The painting, titled "Waiting in vain," shows a man holding a bouquet flowers on the door of Larry Flynt's adult nightclub in Hell's Kitchen, presumably waiting for one of the exotic dancers to emerge. An image of the work appeared on Banksy's website on Thursday.

A representative for the club said it was not involved in the installation and was unaware the elusive street artist intended to paint its door, but the club was "honored" Banksy chose it.

"Our No. 1 priority: protect the art and preserve the art to eventually display it inside," Hustler Club New York marketing director Steve Karel told Yahoo News, adding that security has been dispatched outside its West Side Highway location.

Karel said the club would leave the work on display for a day to the public before removing the door "to keep it safe from vandals."
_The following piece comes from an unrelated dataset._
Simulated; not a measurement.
{"formula": "UAsTe", "space_group": "P4/nmm", "property": "plasma frequency and Fermi velocity", "method": {"name": "r²SCAN+rVV10", "program": "The DFT code and BoltzTraP2 26.3.1", "known_error": "In our tests on 28 metals, its plasma frequencies missed the measured ones by 13% in the median and were mostly too high, most of all in the magnets Fe and FeSn, at 1.7 and 2.6 times the measured."}, "notes": ["BoltzTraP2 interpolated the bands from 798 irreducible k-points. The sums over the Fermi surface are at 300 K, without spin–orbit coupling. The plasma frequency is Drude's, unscreened. All electrons are taken to have one mean free path λ, which isn't calculated. Correlations that make electrons heavier are left out.", "In reality an actinide's 5f bands are much changed by spin–orbit coupling and by correlation, which are left out, so these figures are only a rough guide wherever those bands reach the Fermi level.", "These are the figures of the magnetic order that is given, and can change much with that order.", "The remaining notes are on the crystal's structure and ground state.", "A real form can lie above another if it is made at high pressure or temperature. DFT can also misrank two forms, as r²SCAN puts rutile above anatase, and hcp Co above bcc.", "A partly filled 5f shell has several states in r²SCAN, and a calculation can end in one that is up to 0.1 eV per atom above the lowest, with another gap and another ranking of the magnetic orders. In our tests, r²SCAN's volumes for metals with moments on uranium ran from 4% too small to 7% too large.", "DFT can miss strong correlation in the 5f bands of uranium, so the real states at the Fermi level may be quite different.", "r²SCAN+rVV10 can give a metal moments that are too large, or that the real one lacks, and can choose the wrong order."], "caution": "The crystal's structure or ground state is in some doubt; see the notes after the results.", "structure": {"origin_choice": 2, "cell": {"a": 4.129, "c": 9.07}, "sites": [["U", "2c", 0.25, 0.25, 0.2474], ["As", "2a", 0.75, 0.25, 0], ["Te", "2c", 0.25, 0.25, 0.6263]], "relaxed_in": "r²SCAN+rVV10", "starting_structure": "a measured one from the Crystallography Open Database"}, "values": {"plasma_frequency_eV": 3.55, "rms_fermi_velocity_1e5_m_per_s": 4.3, "resistivity_times_mean_free_path_1e-16_ohm_m2": 29.4, "lowest_plasma_frequency_eV": 0.65, "highest_plasma_frequency_eV": 4.32, "resistivity_times_mean_free_path_along_best_axis_1e-16_ohm_m2": 20.6, "resistivity_times_mean_free_path_along_worst_axis_1e-16_ohm_m2": 195, "spin_polarisation_of_current_percent": -82}, "ground_state": {"method": "r²SCAN+rVV10", "program": "dft", "energy_above_hull_meV_per_atom": 9, "magnetic_order": "ferromagnetic", "kind_of_order_is_decided_in_this_method": false}, "notes_on_the_results": {"notes": ["The plasma frequency is 4.32 eV in the ab plane and 0.65 along c, with a root mean square of 3.55.", "The resistivity times λ is 20.6 × 10⁻¹⁶ Ω m² in the ab plane and 195 along c, with a harmonic mean of 29.4.", "The mean plasma frequency is 1.08 eV for the majority spin and 3.38 eV for the minority spin, which add in squares. In these sums the two spins have 0.59 and 0.08 states per eV and atom, with root-mean-square velocities of 1.39 and 12.0 × 10⁵ m/s. With one relaxation time, the current's spin polarisation is 82%, in favour of the minority spin.", "The remaining notes are on the crystal's structure and ground state.", "The crystal lies 9 meV per atom above another structure of this formula, a measured one (COD 9008359) in space group I4/mmm.", "The ground state's moments on uranium are the spins alone, without the orbital moments that spin–orbit coupling brings. The real moments on uranium, and their order, may be quite different, and in many such metals they vanish.", "The magnetic order is undecided, since the lowest states are too close to rank with confidence."]}, "run_times": {"this_property": ["r²SCAN+rVV10 single point with band energies, 7 runs (6 atoms, 576 k-points, spin-polarised): from 25 s (bands at 60 k-points) to 65 s (bands at 798 k-points) on 16 vCPUs (AMD EPYC), summing to 5.0 min.", "BoltzTraP2, band interpolation and Boltzmann transport, 4 runs (6 atoms, 12 bands): from 21 s (312 irreducible k-points) to 27 s (126 irreducible k-points) on 4 vCPUs (Intel Xeon), summing to 98 s.", "Together these used 87 vCPU-minutes."]}}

It's unclear whether this was the artwork Banksy had intended to release on Wednesday, when the artist announced the postponement.

"Today's art has been cancelled due to police activity," a note posted on Banksy's website read.

Last week, Mayor Michael Bloomberg blasted Banksy for defacing public property.

"It is not my definition of art," Bloomberg said when asked about the graffiti series. "It may be art, but it should not be permitted. And I think that's exactly what the law says."

According to the New York Post, New York police have been on the lookout for the elusive street artist since his residency began.

"GET BANKSY!" The New York Post declared on its cover after the artist unveiled graffiti in Manhattan's Tribeca neighborhood depicting a silhouette of the World Trade Center's twin towers with a flower — an orange chrysanthemum singed at the edges — emerging from one of the buildings.

But Banksy fired back. "I don't read what I believe in the papers," he wrote on his website.

"The street is in play," Banksy wrote while introducing the first piece of his New York run: the painting of a boy reaching for a can of spray paint on a sign that declares, "Graffiti is a crime."